Hi guys, I have come across this question that I'm not sure how to answer. It goes as follows

The function f is given by

f(x) = ln(3x-6) x>2

a)write down f^(-1)(x) - ie the reverse function

To do this, our teacher says to make f(x)=y, swap the x and ys, then solve for y

This gives me
y = ln(3x-6)
x = ln(3y-6)
e^x = 3y-6

isnt it then simply f^(-1)(x) = (e^x+6)/3

What do I do now??

The next question is b) write down the domain and range of f^(-1)(x), which I know seems really simple but im not too sure how to do it

Isn't the range for a function the domain for the inverse and vice versa?

Cheers

2. ## Re: Exponentials and Logs

You have done exactly right- that is the formula for $\displaystyle f^{-1}(x)$ and you don't need to do anything else. If you really want to you might 'simplify' that a little as $\displaystyle f^{-1}(x)= \frac{1}{3}e^x+ 2$.

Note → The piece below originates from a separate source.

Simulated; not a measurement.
{"series": "direct exchange between the top two layers, as the dopant changes (crystal: Si; face: (001)-2×1; cover: none; strain: strained by −3.0% in its plane)", "what_changes": "the dopant", "about": "These values are gathered from the members' own records, and the series may have further members that aren't given here. A pair of members is compared in the methods that have both. The methods disagree on it if two put it in opposite orders, each by more than any stated margin, and it's otherwise too close to tell if one is within that margin. Signs are counted likewise. A percentage is null where the mean size is within the margin. Agreement between methods doesn't show that they're right.", "quantities": [{"quantity": "the barrier from the lowest earlier minimum on the surface to the saddle, in eV", "methods_and_checks": ["Plane-wave PAW DFT on slabs in the DFT code, with no zero-point terms. A learned potential proposed the structures, r²SCAN+rVV10 converged them, and any other method is a single point on those. This sort of step hasn't been checked against measurements. Where 19 of our saddles' energies from the gas were set against experiments, mostly for small molecules on silicon and metals, r²SCAN+rVV10 was off by 0.38 eV on average (76% of their mean size), and too low in 18. On the same structures the error was 0.30 eV (59%) in rev-vdW-DF2, 0.28 eV (56%) in RPBE. RPBE has no dispersion term, so can put a state that dispersion binds, as it does a large adsorbed molecule, far too high. The methods' agreement is therefore also counted without it."], "members": [{"member": "Al", "note": "Its own record lists a doubt.", "r²SCAN+rVV10": 1.14, "HSE06-D3(BJ)": 1.22, "rev-vdW-DF2": 0.9, "RPBE": 0.88}, {"member": "As", "note": "Its own record lists a doubt.", "r²SCAN+rVV10": 0.99, "HSE06-D3(BJ)": 1.34, "rev-vdW-DF2": 0.86, "RPBE": 0.81}, {"member": "Bi", "r²SCAN+rVV10": 0.52, "HSE06-D3(BJ)": 0.64, "rev-vdW-DF2": 0.45, "RPBE": 0.49}, {"member": "C", "note": "Its own record lists a doubt.", "r²SCAN+rVV10": 2.68, "HSE06-D3(BJ)": 2.89, "rev-vdW-DF2": 2.64, "RPBE": 2.74}, {"member": "Ga", "note": "Its own record lists a doubt.", "r²SCAN+rVV10": 0.99, "HSE06-D3(BJ)": 1.03, "rev-vdW-DF2": 0.72, "RPBE": 0.65}, {"member": "Ge", "note": "Its own record lists a doubt.", "r²SCAN+rVV10": 1.42, "HSE06-D3(BJ)": 1.51, "rev-vdW-DF2": 1.11, "RPBE": 1.09}, {"member": "P", "note": "Its own record lists a doubt.", "r²SCAN+rVV10": 1.28, "HSE06-D3(BJ)": 1.48, "rev-vdW-DF2": 1.1, "RPBE": 1.07}, {"member": "Sb", "r²SCAN+rVV10": 0.53, "HSE06-D3(BJ)": 0.75, "rev-vdW-DF2": 0.35, "RPBE": 0.39}, {"member": "Sn", "r²SCAN+rVV10": 0.93, "HSE06-D3(BJ)": 1.04, "rev-vdW-DF2": 0.82, "RPBE": 0.91}], "agreement": {"margin": 0.03, "all methods but RPBE": {"on_each_member's_sign": {"agree": 9, "disagree": 0}, "on_each_pair's_order": {"agree": 31, "disagree": 3, "too_close_to_tell": 2}}, "all methods": {"on_each_member's_sign": {"agree": 9, "disagree": 0}, "on_each_pair's_order": {"agree": 29, "disagree": 4, "too_close_to_tell": 3}}, "HSE06-D3(BJ) against r²SCAN+rVV10": {"on_each_member's_sign": {"agree": 9, "disagree": 0}, "on_each_pair's_order": {"agree": 31, "disagree": 1, "too_close_to_tell": 4}, "mean_difference": 0.158, "mean_absolute_difference_as_percent_of_the_mean_size": 13.5, "mean_absolute_difference_in_changes_between_members_as_percent_of_their_mean_size": 16.4}, "rev-vdW-DF2 against r²SCAN+rVV10": {"on_each_member's_sign": {"agree": 9, "disagree": 0}, "on_each_pair's_order": {"agree": 32, "disagree": 1, "too_close_to_tell": 3}, "mean_difference": -0.17, "mean_absolute_difference_as_percent_of_the_mean_size": 14.6, "mean_absolute_difference_in_changes_between_members_as_percent_of_their_mean_size": 16.4}, "RPBE against r²SCAN+rVV10": {"on_each_member's_sign": {"agree": 9, "disagree": 0}, "on_each_pair's_order": {"agree": 30, "disagree": 2, "too_close_to_tell": 4}, "mean_difference": -0.161, "mean_absolute_difference_as_percent_of_the_mean_size": 15.0, "mean_absolute_difference_in_changes_between_members_as_percent_of_their_mean_size": 25.2}}}, {"quantity": "the largest rise on the whole way from the reactants to the products, any desorption included, in eV", "methods_and_checks": ["Plane-wave PAW DFT on slabs in the DFT code, with no zero-point terms. A learned potential proposed the structures, r²SCAN+rVV10 converged them, and any other method is a single point on those. This sort of step hasn't been checked against measurements. Where 19 of our saddles' energies from the gas were set against experiments, mostly for small molecules on silicon and metals, r²SCAN+rVV10 was off by 0.38 eV on average (76% of their mean size), and too low in 18. On the same structures the error was 0.30 eV (59%) in rev-vdW-DF2, 0.28 eV (56%) in RPBE. RPBE has no dispersion term, so can put a state that dispersion binds, as it does a large adsorbed molecule, far too high. The methods' agreement is therefore also counted without it."], "members": [{"member": "Al", "note": "Its own record lists a doubt.", "r²SCAN+rVV10": 1.14, "HSE06-D3(BJ)": 1.22, "rev-vdW-DF2": 0.9, "RPBE": 0.88}, {"member": "As", "note": "Its own record lists a doubt.", "r²SCAN+rVV10": 0.99, "HSE06-D3(BJ)": 1.34, "rev-vdW-DF2": 0.9, "RPBE": 0.87}, {"member": "Bi", "r²SCAN+rVV10": 0.52, "HSE06-D3(BJ)": 0.64, "rev-vdW-DF2": 0.45, "RPBE": 0.49}, {"member": "C", "note": "Its own record lists a doubt.", "r²SCAN+rVV10": 2.68, "HSE06-D3(BJ)": 2.89, "rev-vdW-DF2": 2.64, "RPBE": 2.74}, {"member": "Ga", "note": "Its own record lists a doubt.", "r²SCAN+rVV10": 0.99, "HSE06-D3(BJ)": 1.03, "rev-vdW-DF2": 0.72, "RPBE": 0.65}, {"member": "Ge", "note": "Its own record lists a doubt.", "r²SCAN+rVV10": 1.42, "HSE06-D3(BJ)": 1.61, "rev-vdW-DF2": 1.11, "RPBE": 1.09}, {"member": "P", "note": "Its own record lists a doubt.", "r²SCAN+rVV10": 1.28, "HSE06-D3(BJ)": 1.48, "rev-vdW-DF2": 1.1, "RPBE": 1.07}, {"member": "Sb", "r²SCAN+rVV10": 0.53, "HSE06-D3(BJ)": 0.75, "rev-vdW-DF2": 0.4, "RPBE": 0.43}, {"member": "Sn", "r²SCAN+rVV10": 0.93, "HSE06-D3(BJ)": 1.04, "rev-vdW-DF2": 0.82, "RPBE": 0.91}], "agreement": {"margin": 0.03, "all methods but RPBE": {"on_each_member's_sign": {"agree": 9, "disagree": 0}, "on_each_pair's_order": {"agree": 31, "disagree": 3, "too_close_to_tell": 2}}, "all methods": {"on_each_member's_sign": {"agree": 9, "disagree": 0}, "on_each_pair's_order": {"agree": 29, "disagree": 4, "too_close_to_tell": 3}}, "HSE06-D3(BJ) against r²SCAN+rVV10": {"on_each_member's_sign": {"agree": 9, "disagree": 0}, "on_each_pair's_order": {"agree": 32, "disagree": 1, "too_close_to_tell": 3}, "mean_difference": 0.169, "mean_absolute_difference_as_percent_of_the_mean_size": 14.5, "mean_absolute_difference_in_changes_between_members_as_percent_of_their_mean_size": 16.0}, "rev-vdW-DF2 against r²SCAN+rVV10": {"on_each_member's_sign": {"agree": 9, "disagree": 0}, "on_each_pair's_order": {"agree": 31, "disagree": 1, "too_close_to_tell": 4}, "mean_difference": -0.16, "mean_absolute_difference_as_percent_of_the_mean_size": 13.7, "mean_absolute_difference_in_changes_between_members_as_percent_of_their_mean_size": 16.9}, "RPBE against r²SCAN+rVV10": {"on_each_member's_sign": {"agree": 9, "disagree": 0}, "on_each_pair's_order": {"agree": 29, "disagree": 2, "too_close_to_tell": 5}, "mean_difference": -0.15, "mean_absolute_difference_as_percent_of_the_mean_size": 14.0, "mean_absolute_difference_in_changes_between_members_as_percent_of_their_mean_size": 25.5}}}, {"quantity": "the reaction energy, in eV", "methods_and_checks": ["Plane-wave PAW DFT on slabs in the DFT code, with no zero-point terms. A learned potential proposed the structures, r²SCAN+rVV10 converged them, and any other method is a single point on those. This sort of step hasn't been checked against measurements. Where 19 of our saddles' energies from the gas were set against experiments, mostly for small molecules on silicon and metals, r²SCAN+rVV10 was off by 0.38 eV on average (76% of their mean size), and too low in 18. On the same structures the error was 0.30 eV (59%) in rev-vdW-DF2, 0.28 eV (56%) in RPBE. RPBE has no dispersion term, so can put a state that dispersion binds, as it does a large adsorbed molecule, far too high. The methods' agreement is therefore also counted without it."], "members": [{"member": "Al", "note": "Its own record lists a doubt.", "r²SCAN+rVV10": -0.55, "HSE06-D3(BJ)": -0.61, "rev-vdW-DF2": -0.48, "RPBE": -0.45}, {"member": "As", "note": "Its own record lists a doubt.", "r²SCAN+rVV10": -1.04, "HSE06-D3(BJ)": -0.97, "rev-vdW-DF2": -0.93, "RPBE": -0.95}, {"member": "Bi", "r²SCAN+rVV10": -1.8, "HSE06-D3(BJ)": -1.7, "rev-vdW-DF2": -1.65, "RPBE": -1.7}, {"member": "C", "note": "Its own record lists a doubt.", "r²SCAN+rVV10": -0.3, "HSE06-D3(BJ)": -0.31, "rev-vdW-DF2": -0.17, "RPBE": -0.19}, {"member": "Ga", "note": "Its own record lists a doubt.", "r²SCAN+rVV10": -0.68, "HSE06-D3(BJ)": -0.72, "rev-vdW-DF2": -0.62, "RPBE": -0.66}, {"member": "Ge", "note": "Its own record lists a doubt.", "r²SCAN+rVV10": -0.37, "HSE06-D3(BJ)": -0.36, "rev-vdW-DF2": -0.41, "RPBE": -0.44}, {"member": "P", "note": "Its own record lists a doubt.", "r²SCAN+rVV10": -0.75, "HSE06-D3(BJ)": -0.71, "rev-vdW-DF2": -0.63, "RPBE": -0.65}, {"member": "Sb", "r²SCAN+rVV10": -1.35, "HSE06-D3(BJ)": -1.23, "rev-vdW-DF2": -1.25, "RPBE": -1.26}, {"member": "Sn", "r²SCAN+rVV10": -0.83, "HSE06-D3(BJ)": -0.84, "rev-vdW-DF2": -0.87, "RPBE": -0.89}], "agreement": {"margin": 0.03, "all methods but RPBE": {"on_each_member's_sign": {"agree": 9, "disagree": 0}, "on_each_pair's_order": {"agree": 35, "disagree": 0, "too_close_to_tell": 1}}, "all methods": {"on_each_member's_sign": {"agree": 9, "disagree": 0}, "on_each_pair's_order": {"agree": 34, "disagree": 0, "too_close_to_tell": 2}}, "HSE06-D3(BJ) against r²SCAN+rVV10": {"on_each_member's_sign": {"agree": 9, "disagree": 0}, "on_each_pair's_order": {"agree": 35, "disagree": 0, "too_close_to_tell": 1}, "mean_difference": 0.0244, "mean_absolute_difference_as_percent_of_the_mean_size": 6.0, "mean_absolute_difference_in_changes_between_members_as_percent_of_their_mean_size": 13.4}, "rev-vdW-DF2 against r²SCAN+rVV10": {"on_each_member's_sign": {"agree": 9, "disagree": 0}, "on_each_pair's_order": {"agree": 35, "disagree": 0, "too_close_to_tell": 1}, "mean_difference": 0.0733, "mean_absolute_difference_as_percent_of_the_mean_size": 10.7, "mean_absolute_difference_in_changes_between_members_as_percent_of_their_mean_size": 14.2}, "RPBE against r²SCAN+rVV10": {"on_each_member's_sign": {"agree": 9, "disagree": 0}, "on_each_pair's_order": {"agree": 34, "disagree": 0, "too_close_to_tell": 2}, "mean_difference": 0.0533, "mean_absolute_difference_as_percent_of_the_mean_size": 9.6, "mean_absolute_difference_in_changes_between_members_as_percent_of_their_mean_size": 13.6}}}]}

Yes, the domain and range swap for the inverse function. Here, the domain of f is x> 2 (actually, that's the "natural domain". If [tex]x\le 2[tex] then $\displaystyle 3x- 6\le 0$ and ln(x) is only defined for x> 0) and the range is all real number (x very close to 2 will give 3x- 6 very close to 0 and so ln(3x- 6) "very close to $\displaystyle -\inty$" while if x is arbitrarily large, ln(3x- 6) is "very close to $\displaystyle \infty$". So the domain of $\displaystyle f^{-1}(x)$ is all real numbers and its range is y> 2.

3. ## Re: Exponentials and Logs

Good work thus far: $\displaystyle f^{-1}(x)=\frac{e^x+6}{3}$.
Clearly the domain is all real numbers and the range must be $\displaystyle (2,\infty)$. Think about it: $\displaystyle (\forall x)[e^x>0$.